Exercise goal> Work through the records below and copy every line that includes "energy".

Items from a data source>
_ _ _
We ran r²SCAN on Ba2SiS4 [Ama2] (on the lattice of Sr2SiS4) and found that its calculated Eg is 3.37 eV.
When SnCo2Ge2 [P-3m1] is calculated with r²SCAN, the ρλ along the c-axis is 13.22 10⁻¹⁶ Ω m².
We ran RS-DDH on CdLiCsSe2 [I-4m2] and found that its calculated lowest direct bandgap is 2.920 eV.
We ran HSE on Ga5IrTi3 [P-62m] and found that its volume is 15.7 Å³/atom.
We ran HSE03 on Cu8Ni [I4/mmm] and found that its DOS within ~0.2 eV of EF is 0.252 states/eV per atom.
We ran EAM (force field) on Pd2W [Immm] (ε_biax = +1% in the (001) plane) and found that its volume is 16.2 Å³/atom.
When TeO3 [R-3c] (+1% uniaxial strain along [0001]) is calculated with r²SCAN, the length of lattice vector a is 4.923 angstrom, the lattice parameter c is 13.21 angstrom, the volumetric mass density is 6.309 g/cc, the mean distance to the closest neighbouring atom is 1.919 angstrom, the shortest bond length from Te to its first coordination sphere is 1.919 angstrom and the longest Te bond length in the first coordination shell is 1.919 angstrom. As measured, unstrained TeO3 (R-3c) has a = 4.901, c = 13.03 Å (powder X-ray diffraction) and a density of 5.07 g/cm³.
When Sn4GeSeTe4 [R3m] is calculated with SevenNet-0 (machine-learned potential) (remark: without LO-TO splitting), the highest Γ-point phonon frequency is 156 cm⁻¹.
We ran HSE on LaCoPoO6 [P312] (+4.5% biaxial strain in the (0001) plane) and found that its calculated Eg is 2.33 eV.
When NiCoMn2Y2Ge4 [C222] is calculated with GGA-PBEsol, the lowest Γ-point phonon frequency excluding acoustic modes (imaginary reported as negative) is 85.48 cm⁻¹.
We ran MACE-MPA-0 (machine-learned potential) on GaK4I5 [I4] and found that its K0 is 11 GPa.
We ran vdW-DF2 on MgLiVO4 [Cmcm] (at 10 GPa) and found that its lowest Γ-point phonon frequency excluding acoustic modes (imaginary reported as negative) is 107.2 cm⁻¹.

DFT results

With HSE06 hybrid DFT, we obtain for Ba3PtO4 [Cmm2, no. 35] a computed least direct gap of 1.66 eV and a computed band gap with spin-orbit coupling of 1.52 eV. Calculations on CsSrSb [Pnma, no. 62] with HSE06+D3 yield a computed band gap of 2.20 eV. With HSE06 hybrid DFT, we obtain for corundum-type V2O3 a computed least direct gap of 2.15 eV, a density of 4.95 g/cm³ and an energy above competing phases of 7 meV/atom. In the lab, it shows a density of 4.85 g/cm³. In the lab, V2O3 (C2/c) shows a band gap of 0.6 eV (at an unstated temperature). With r2SCAN meta-GGA, we obtain for Ba2Ir3O9 [P-62c] a density of 7.58 g/cm³ and a cohesive energy of 5.12 eV/atom.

{"compound": "Mg4SSe3", "space_group": "Pm-3m", "method": "DFT-PBEsol", "cell volume per atom [Å³ per atom]": 20}
{"compound": "Ba2ScAsO6", "space_group": "Fm-3m", "method": "GW (G0W0@HSE06)", "calculated bandgap [eV]": 5.6}
{"compound": "PbNbNO2", "space_group": "I4cm", "method": "HISS", "remark": "doubtful", "effective mass of electrons [m_e]": 0.70}
{"compound": "MgScNO", "space_group": "P4/mmm", "system": "-2.4% uniaxial strain parallel to [001]", "method": "DFT (LDA)", "cell volume per atom [Å³ per atom]": 10}
{"compound": "V2Fe3Al", "space_group": "P4/mmm", "method": "DFT-PBEsol", "length of lattice vector a [Å]": 2.833, "lattice parameter c [Å]": 8.479, "density ρ [g/cm^3]": 7.231, "mean nearest-neighbour (NN) spacing [Å]": 2.427, "average nearest-neighbor distance around Fe (CN = 14) [Å]": 2.615}
{"compound": "Ca2Sn2GeP", "space_group": "P4mm", "method": "DFT (LDA)", "calculated bandgap [eV]": 0.0}
{"compound": "Ag2YGaSe4", "space_group": "I-4", "method": "hybrid DFT (HSE06)", "density ρ [g/cm^3]": 5.137, "mean nearest-neighbour (NN) spacing [Å]": 2.526, "length of lattice vector a [Å]": 6.069, "lattice parameter c [Å]": 12.12, "mean distance between the yttrium site and the 4 closest atoms [Å]": 2.735}
{"compound": "As4SiS8", "space_group": "F-43m", "system": "at 0.5 GPa", "method": "HLE17", "calculated minimum direct band gap [eV]": 1.982}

DFT results

Within DFT-HSE06, F_O (site 4 of 8) in LaAlTa2O8 (space group Cm) (dopant: F, 12.5%) (remark: doubtful) is found to have a cell spin magnetic moment of 0.333 μ_B and a largest local magnetic moment (spin contribution) of 0.177 μ_B.

Mg2SeTe(11-20) (space group R-3m) (thickness t = 6.0 Å) was studied in DFT (LDA), where its ionisation energy equals 4.5 eV.

Ag substituting for Mg in BaCaMgAu2 (space group I-4m2) (1 in 5) was studied in DFT-r2SCAN, where its length of lattice vector a equals 4.587 Å, its c lattice constant equals 13.22 Å, its average distance from the dopant site to its 8 nearest neighbors equals 3.111 Å and its volume change per atom equals -0.765 %.

Va_Se⁰ in Au3VSe4 (space group P-43m) (32-atom supercell, elemental reference states) was studied in DFT-HSE06 (remark: doubtful: it includes the strain energy of another functional's geometry), where its formation enthalpy equals 1.4 eV.

Ca_La in La2Ir4CuP3 (space group P-4m2) (1 of 6 replaced) was studied in DFT-r2SCAN, where its ΔE_sub equals 0.8 eV.

SnGe8Si (space group R3m) was studied in DFT-PBEsol (remark: doubtful: it relaxed to a cell whose proportions differ from the given one's by over 8%), where its mean density of states in a window of roughly ±0.4 eV centred on E_F equals 0.071 states/eV per atom.

TaWS4 (space group Pmma) was studied in HSE06+D3(BJ), where its mean density of states in a window of roughly ±0.4 eV centred on E_F equals 0.295 states/eV per atom, its arithmetic mean of the Voigt and Reuss shear moduli equals 48.78 GPa, its Hill Young's modulus E_H equals 120.1 GPa, its highest zone-center phonon frequency of the computed cell equals 430.9 1/cm and its Hill-averaged Poisson ratio equals 0.231.

Sn substituting for Bi in a sheet of SiBiTe3 (1 in 6) was studied in DFT-r2SCAN, where its work function Φ equals 5.0 eV.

Simulation summary

formula  symmetry  method  density of states within about 0.4 eV of the Fermi level [states/eV per atom]  highest zone-centre vibration of the computed cell [cm⁻¹]
TaAgAl  Imma, No. 74  r²SCAN  0.507  473.0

Computed values

- CoPdNi2Te6 (R3): PBEsol+SOC electronic DOS in a window of about ±0.4 eV centered on the Fermi energy 0.617 states/eV per atom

DFT results

PBE+D3 predicts that the (010) In2AlAs2Sb surface (Imm2, #44) (6.5 Å film) (remark: doubtful) has an E_vac − EF of 4.5 eV.

r2SCAN gives the (11-20) surface of YAlInN3 (P3m1) (9.7 Å film) a conduction band minimum below the vacuum level of 3.0 eV.

PBEsol gives the (010) Cd2MnS3 surface (Imm2, #44) (12.1 Å film) an avg. NN distance rNN of 2.407 Å, a film thickness t from the outermost nuclear positions of 10.25 Å and a shortest interatomic distance of 2.343 Å.

PBEsol gives neutral As on the Sb site in ordered GaSb0.25As0.75 (P-43m, #215) (32-atom cell, from the pure elements) (remark: doubtful: it includes the strain energy of another functional's geometry) an energy of formation of -0.4 eV.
| compound | case | method | remark | result |
|---|---|---|---|---|
| RhO(acac)* → RhO* + acac* on Rh(211) | acac: acetylacetonate | harmonic transition-state theory on rev-vdW-DF2 | this method missed its lab check on barriers | log10 of the forward rate constant in s⁻¹ at 200 °C 8.7; log10 of the forward rate constant in s⁻¹ at 300 °C 9.3; log10 of the forward rate constant in s⁻¹ at 400 °C 9.7; log10(k_rev/s⁻¹) at 300 °C, per site at unit coverages 8.1 |
| native oxide of molybdenum, modeled as amorphous MoO3 with 4.1 OH per nm² | reaction [C6H6N]* + MoCl5 → Cl* + [C6H6N]MoCl4 at a full inhibitor layer of aniline (bound by aniline + OH* → C6H6N* + H2O; 2.7 per nm²), surface cell area 1.46 nm², p = 10 Pa | transition-state theory on rev-vdW-DF2//r²SCAN+rVV10 | not checked against measurements; a structure isn't fully relaxed; from a constrained structure, not a true saddle; one patch of a glass that a learned potential made; with estimated vibrations | log10(net TOF / s⁻¹) at 250 °C, without competing reactions -5.3; log10(net TOF / s⁻¹) at 400 °C, without competing reactions -4.2; log10(net TOF / s⁻¹) at 550 °C, without competing reactions -3.5 |
| amorphous InGaZnO_x (In/Ga/Zn molar ratio 2/1/2) | In atom (with a share of the trapped electrons; neighbours O at 2.10, 2.12, 2.12 and 2.64 Å; nearest metal In at 2.88 Å; 3.46 Å from the defect) at an O vacancy holding one H (charge -1; as H on metal; the missing O was bonded to 2 In, 1 Ga and 1 Zn; nearest metals Zn at 1.9 Å, In at 2.0 Å, In at 2.5 Å, Ga at 2.6 Å and Zn at 3.2 Å) | r2SCAN | such values missed their lab check, which had only other elements; a learned potential made the glass; metals trap two of the electrons, and in HSE06 such forms are almost never as stable as charge +1 | indium-115 quadrupolar coupling C_Q 178 MHz; EFG asymmetry parameter η 0.74 |
| monoclinic (P21/c) HfO2 with Y on 12.5% of the cation sites and compensating vacancies on 3.12% of the O sites | clamped to the polar phase's (111) plane at +2% biaxial strain, in its own lowest orientation, one quasi-random Hf28Y4O62 cell | PBEsol | not checked against measurements | mean static relative permittivity at constant strain 18.9; static ε^S33 in the film frame, long axis at ~55° and twofold axis at ~55° to the film normal, normal within the obtuse monoclinic angle 19.3; one third of the trace of the optical dielectric tensor 4.94; lowest principal clamped static permittivity ε^S 16.2; ε2^S (static, ε1^S ≤ ε2^S ≤ ε3^S, principal values) 19.6; largest principal static εr at constant strain 20.8 |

Mg$_{3}$Sc$_{2}$O$_{6}$ (R3m, no. 160) was studied in r2SCAN, where its orientationally averaged effective hole mass (harmonic average) equals 1.412 m_e, its arithmetic mean of the Voigt and Reuss shear moduli equals 61.19 GPa, its VRH Young's modulus equals 160.8 GPa, its second-order elastic constant C$_{11}$ equals 244.4 GPa and its second-order elastic constant C$_{12}$ equals 138.2 GPa.
Within PBEsol, Cs$_{2}$K$_{2}$Mg$_{4}$Sb$_{3}$As (I4mm, no. 107) is found to have an orientationally averaged effective hole mass (harmonic average) of 0.498 m_e, an arithmetic mean of the Voigt and Reuss shear moduli of 12.36 GPa, a VRH Young's modulus of 30.80 GPa, a second-order elastic constant C$_{11}$ of 51.40 GPa and a second-order elastic constant C$_{12}$ of 7.85 GPa.
ScGaN$_{2}$ (Cm, no. 8) was studied in r2SCAN, where its orientationally averaged effective hole mass (harmonic average) equals 0.380 m_e.
Within AM05, Ca$_{4}$H$_{6}$BrCl (C2/m, no. 12) (+1.5% [010] uniaxial strain) is found to have an orientationally averaged effective hole mass (harmonic average) of 0.210 m_e.
Within HSE06+D3(BJ), C$_{12}$H$_{12}$Cl$_{4}$N$_{2}$Ni (P$\bar{1}$, no. 2) (at the lattice parameters of C$_{12}$H$_{12}$Cl$_{4}$N$_{2}$Pd) (remark: doubtful) is found to have an orientationally averaged effective hole mass (harmonic average) of 3.345 m_e.
Within LDA, anosovite-type Ta$_{3}$N$_{5}$ (applied [001]–[010] shear of +4.5%) is found to have an orientationally averaged effective hole mass (harmonic average) of 0.556 m_e.
LaSn$_{2}$BiO$_{6}$ (R$\bar{3}$, no. 148) (at the lattice parameters of LaSn$_{2}$TaO$_{6}$) was studied in PBEsol, where its orientationally averaged effective hole mass (harmonic average) equals 1.277 m_e.
Within mBJ, AgZnInTe3 (Cm) is found to have an orientationally averaged effective hole mass (harmonic average) of 0.693 m_e.
wurtzite CdSe (P63mc) (+2.25% shear strain between [11-20] and [0001]) was studied in r2SCAN, where its orientationally averaged effective hole mass (harmonic average) equals 0.299 m_e, its E$_{strain}$ equals 0.587 meV per atom and its shear stress equals 0.289 GPa. As measured, unstrained CdSe (P63mc) has a hole mass of 0.6 m_e.
Within PBEsol, Ag$_{3}$TaSSe$_{3}$ (R3m, no. 160) (+1% biaxial strain parallel to (11$\bar{2}$0)) is found to have an orientationally averaged effective hole mass (harmonic average) of 0.632 m_e, an E$_{strain}$ of 0.731 meV per atom and an average of the two in-plane principal stresses (tension taken as positive) of 0.444 GPa.
Within r2SCAN, Al$_{3}$SiCP$_{2}$N (Cm, no. 8) (remark: doubtful: the gap is so narrow that the bands may be inverted) is found to have an orientationally averaged effective hole mass (harmonic average) of 0.395 m_e.
C$_{4}$H$_{8}$N$_{10}$O$_{8}$ (P$\bar{1}$, no. 2) (-1.5% biaxial strain parallel to (001)) was studied in r2SCAN+D3(BJ) (remark: doubtful), where its orientationally averaged effective hole mass (harmonic average) equals 7.398 m_e.
Within SCAN, BaAlInPo$_{4}$ (P4$_{2}$22, no. 93) is found to have an orientationally averaged effective hole mass (harmonic average) of 0.203 m_e.
rhombohedral LaAlO$_{3}$ (R$\bar{3}$c, no. 167) (applied [1$\bar{1}$00]–[11$\bar{2}$0] shear of +2.4%) was studied in MGGAC, where its orientationally averaged effective hole mass (harmonic average) equals 1.525 m_e.
Within r2SCAN, brownmillerite Sr$_{2}$In$_{2}$O$_{5}$ (+0.8% biaxial strain parallel to (100)) (remark: doubtful) is found to have an orientationally averaged effective hole mass (harmonic average) of 0.764 m_e.
Sc$_{2}$In$_{2}$GaN$_{5}$ (R3m, no. 160) was studied in r2SCAN, where its orientationally averaged effective hole mass (harmonic average) equals 0.469 m_e.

Q: What does r2SCAN+SOC give for LaScAl₂ in Fm3̄m, No. 225?
A: The electronic DOS in a window of about ±0.4 eV centered on the Fermi energy is 0.442 states/eV per atom.

Task: estimate the r2SCAN result for a (100)-oriented surface of V₃PtN in C2/m, No. 12 (slab thickness = 17.6 Å).
Answer: E_vac − E_F 4.9 eV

DFT-HSE06 predicts that a complex of a Si-site vacancy and a substitutional Cl impurity at the C site (V_Si–Cl_C) in 4H-SiC (4H polytype, charge 0, spin 1/2, on the hexagonal site of C and the quasi-cubic site of Si, about C1 symmetry, nucleus: C with 3 Si at 1.79 to 1.80 Å, 3.37 Å from the atom with the most spin) has a ¹³C hyperfine A-tensor eigenvalue closest to zero of 14.1 MHz, a ¹³C hyperfine tensor eigenvalue with the second-largest absolute value of 14.2 MHz, a ¹³C hyperfine tensor eigenvalue with the largest absolute value of 50.5 MHz and a core spin-polarisation contribution to the ¹³C Fermi contact term of -13.6 MHz.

With r2SCAN, we obtain for Ca2Zr5O12 [P-1] an E_form of -3.64 eV/atom.
When GaPO4 (trigonal, P3121) is measured, the formation enthalpy is -1413 kJ/mol. With r2SCAN, we obtain for CrVO4-type gallium orthophosphate an E_form of -2.28 eV/atom.
Calculations on LiY2S2F3 [#99] with r2SCAN yield an E_form of -3.27 eV/atom.
With HSE06, we obtain for TlInThF6 [#174] an E_form of -3.17 eV/atom.
Calculations on NbRhSn half-Heusler with r2SCAN yield an E_form of -0.58 eV/atom.
Calculations on WIrB [#62] with r2SCAN yield an E_form of -0.25 eV/atom.
Experiment gives Yb2O3 (C-type cubic (bixbyite), Ia-3) a formation enthalpy of -1810 kJ/mol (298 K). Calculations on Yb2O3 [P-3m1] with r2SCAN+D4 yield an E_form of -3.47 eV/atom.
Calculations on RbNaLu2O4 [R-3m] with r2SCAN+rVV10 yield an E_form of -3.06 eV/atom.
Calculations on Cs3YF6 [#167] with r2SCAN yield an E_form of -3.56 eV/atom.
Calculations on NiReF6 [#148] with r2SCAN+U yield an E_form of -2.33 eV/atom.
Calculations on Cs2K2AuBi [#187] with r2SCAN+rVV10 yield an E_form of -0.42 eV/atom.
Calculations on TlCu2GaSe4 [#31] with r2SCAN yield an E_form of -0.43 eV/atom.
With HSE06, we obtain for lithium tetracyanoborate (LiBC4N4) [#215] an E_form of 0.01 eV/atom.
With r2SCAN, we obtain for Sr3Mg2Cu2P4 [#164] an E_form of -1.04 eV/atom.
With r2SCAN, we obtain for RbTlCa2F6 [Fm-3m] an E_form of -3.49 eV/atom.
Calculations on Cd2Mn3O8 [C2/m] with r2SCAN+U yield an E_form of -1.76 eV/atom.
Calculations on Mn7O8 [#225] with PBE+U yield an E_form of -1.97 eV/atom.
Calculations on BaTaO2(OH)3 [#1] with r2SCAN+rVV10 yield an E_form of -2.31 eV/atom.
Measurements on Al2O3(H2O) (boehmite, Cmcm) find a formation enthalpy of -1980.7 kJ/mol (298 K). With PBE, we obtain for AlO2H [#166] an E_form of -2.26 eV/atom.
With r2SCAN, we obtain for Zr2Fe3Ni [#166] an E_form of -0.21 eV/atom.
Calculations on Be4CoS5 [#82] with r2SCAN yield an E_form of -1.05 eV/atom.
Calculations on Co7Ga [P-6m2] with r2SCAN yield an E_form of 0.01 eV/atom.
Calculations on CaNi2SiAs [#129] with r2SCAN+rVV10 yield an E_form of -0.72 eV/atom.
With r2SCAN, we obtain for RbBaI3 [Pnma] an E_form of -1.92 eV/atom.
Calculations on Sc6Be3Si8 [P-62m] with r2SCAN yield an E_form of -0.64 eV/atom.
Calculations on NiMnCl4 [#43] with r2SCAN yield an E_form of -1.30 eV/atom.
Calculations on TlMoCl4 [#12] with HSE06 yield an E_form of -1.12 eV/atom.
With r2SCAN, we obtain for ScTiBe2Si2 [#164] an E_form of -0.58 eV/atom.
With r2SCAN, we obtain for YCu2O4 [#15] an E_form of -1.91 eV/atom.
With PBE, we obtain for BaSm2CoO5 [Immm] an E_form of -2.63 eV/atom.
With r2SCAN+rVV10, we obtain for ordered NpBr0.5Cl3.5 [#1] an E_form of -2.11 eV/atom.
With r2SCAN, we obtain for Ba2CdSb2 [Ibam] an E_form of -1.08 eV/atom.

According to r2SCAN, Lu2MgNiCd (space group Cmcm) has a cell volume per atom of 21.8 Å³/atom.
According to r2SCAN, TiNi6Si (space group P4/mmm) has a cell volume per atom of 10.9 Å³/atom.
According to optB86b-vdW, TeSeI2 (space group R3m) has a cell volume per atom of 33.2 Å³/atom.
At the r2SCAN+rVV10 level, CaLaTeI3 (space group P2_1/m) shows a cell volume per atom of 38.8 Å³/atom.
According to r2SCAN, Tb2Pd2Pb (space group P4/mbm) has a cell volume per atom of 22.5 Å³/atom. Measurements on it find a volume of 22.15 Å³/atom (diffraction).
According to r2SCAN+rVV10, RbAgCl2 (space group R-3m) has a cell volume per atom of 40.0 Å³/atom.
According to r2SCAN+rVV10, CaCN2 (calcium cyanamide) (space group R-3m) has a cell volume per atom of 14.3 Å³/atom. In experiments on CaCN2 (R-3m), the volume is 14.54 Å³/atom (diffraction).
According to r2SCAN, monoclinic NiCo2Se4 (space group C2/m) has a cell volume per atom of 16.7 Å³/atom.
At the r2SCAN+rVV10 level, RaAgAs (space group P4/nmm) shows a cell volume per atom of 28.6 Å³/atom.
According to r2SCAN, RaBa3O4 (space group I-43m) has a cell volume per atom of 21.8 Å³/atom.
At the r2SCAN level, W3B2 (space group Cmmm) shows a cell volume per atom of 11.5 Å³/atom.
According to PBE, KLa3Sb2 (space group P4/nmm) has a cell volume per atom of 36.2 Å³/atom.
According to r2SCAN+rVV10, CaBe2As2 (space group I4/mmm) has a cell volume per atom of 17.2 Å³/atom.
According to r2SCAN+rVV10, Pa2N2Te (space group P-3m1) has a cell volume per atom of 19.6 Å³/atom.
According to r2SCAN, CuSe2 (space group Pa-3) has a cell volume per atom of 19.2 Å³/atom. Measurements on CuSe2 (Pnnm) find a volume of 19.43 Å³/atom (diffraction).
According to r2SCAN, SrB2S4 (space group R-3) has a cell volume per atom of 22.6 Å³/atom. As measured, it has a volume of 21.93 Å³/atom (diffraction).
At the r2SCAN level, KPbBiF6 (space group P-6) shows a cell volume per atom of 15.1 Å³/atom.
At the r2SCAN level, CaAl4 (space group Imma) shows a cell volume per atom of 19.8 Å³/atom.
According to r2SCAN, BaNiSi (space group Pnma) has a cell volume per atom of 24.6 Å³/atom.
At the r2SCAN level, La2ON (space group R-3m) shows a cell volume per atom of 17.8 Å³/atom.
At the r2SCAN level, CsPb4LaF12 (space group C2) shows a cell volume per atom of 18.1 Å³/atom.
According to r2SCAN, BaTa2O6 (barium metatantalate) (space group Amm2) has a cell volume per atom of 14.7 Å³/atom.
According to r2SCAN+rVV10, LaPd3Se4 (space group Pm-3n) has a cell volume per atom of 21.9 Å³/atom.
According to r2SCAN+rVV10, SrV2O6 (strontium metavanadate) (space group C2/m) has a cell volume per atom of 14.6 Å³/atom. In the lab, SrV2O6 (Pnma) shows a volume of 12.49 Å³/atom (diffraction).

Simulation summary

| compound | space group | system | theory | remark | result | expt. |
|---|---|---|---|---|---|---|
| 1T-HfS2 | P-3m1 | +1% uniaxial strain along [0001] | rev-vdW-DF2 | - | computed E_g (direct) 1.815 eV | - |
| hexagonal close-packed Ar | - | - | HSE06+D3 | - | computed E_g (direct) 10.20 eV; G_Hill 1.27 GPa; modulus of elasticity (Hill average) 3.27 GPa; elastic modulus C11 4.45 GPa; elastic modulus C12 1.87 GPa; elastic modulus C13 1.37 GPa | Ar (solid, Fm-3m): band gap 14.16 eV, shear modulus 1 GPa (76.8 K, Hill average of single-crystal elastic constants), Young's modulus 2.6 GPa (76.8 K, Hill average of single-crystal elastic constants) |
_ _ _
Answer>
With HSE06 hybrid DFT, we obtain for Ba3PtO4 [Cmm2, no. 35] a computed least direct gap of 1.66 eV and a computed band gap with spin-orbit coupling of 1.52 eV. Calculations on CsSrSb [Pnma, no. 62] with HSE06+D3 yield a computed band gap of 2.20 eV. With HSE06 hybrid DFT, we obtain for corundum-type V2O3 a computed least direct gap of 2.15 eV, a density of 4.95 g/cm³ and an energy above competing phases of 7 meV/atom. In the lab, it shows a density of 4.85 g/cm³. In the lab, V2O3 (C2/c) shows a band gap of 0.6 eV (at an unstated temperature). With r2SCAN meta-GGA, we obtain for Ba2Ir3O9 [P-62c] a density of 7.58 g/cm³ and a cohesive energy of 5.12 eV/atom.
Mg2SeTe(11-20) (space group R-3m) (thickness t = 6.0 Å) was studied in DFT (LDA), where its ionisation energy equals 4.5 eV.
Va_Se⁰ in Au3VSe4 (space group P-43m) (32-atom supercell, elemental reference states) was studied in DFT-HSE06 (remark: doubtful: it includes the strain energy of another functional's geometry), where its formation enthalpy equals 1.4 eV.
- CoPdNi2Te6 (R3): PBEsol+SOC electronic DOS in a window of about ±0.4 eV centered on the Fermi energy 0.617 states/eV per atom
PBEsol gives neutral As on the Sb site in ordered GaSb0.25As0.75 (P-43m, #215) (32-atom cell, from the pure elements) (remark: doubtful: it includes the strain energy of another functional's geometry) an energy of formation of -0.4 eV.
A: The electronic DOS in a window of about ±0.4 eV centered on the Fermi energy is 0.442 states/eV per atom.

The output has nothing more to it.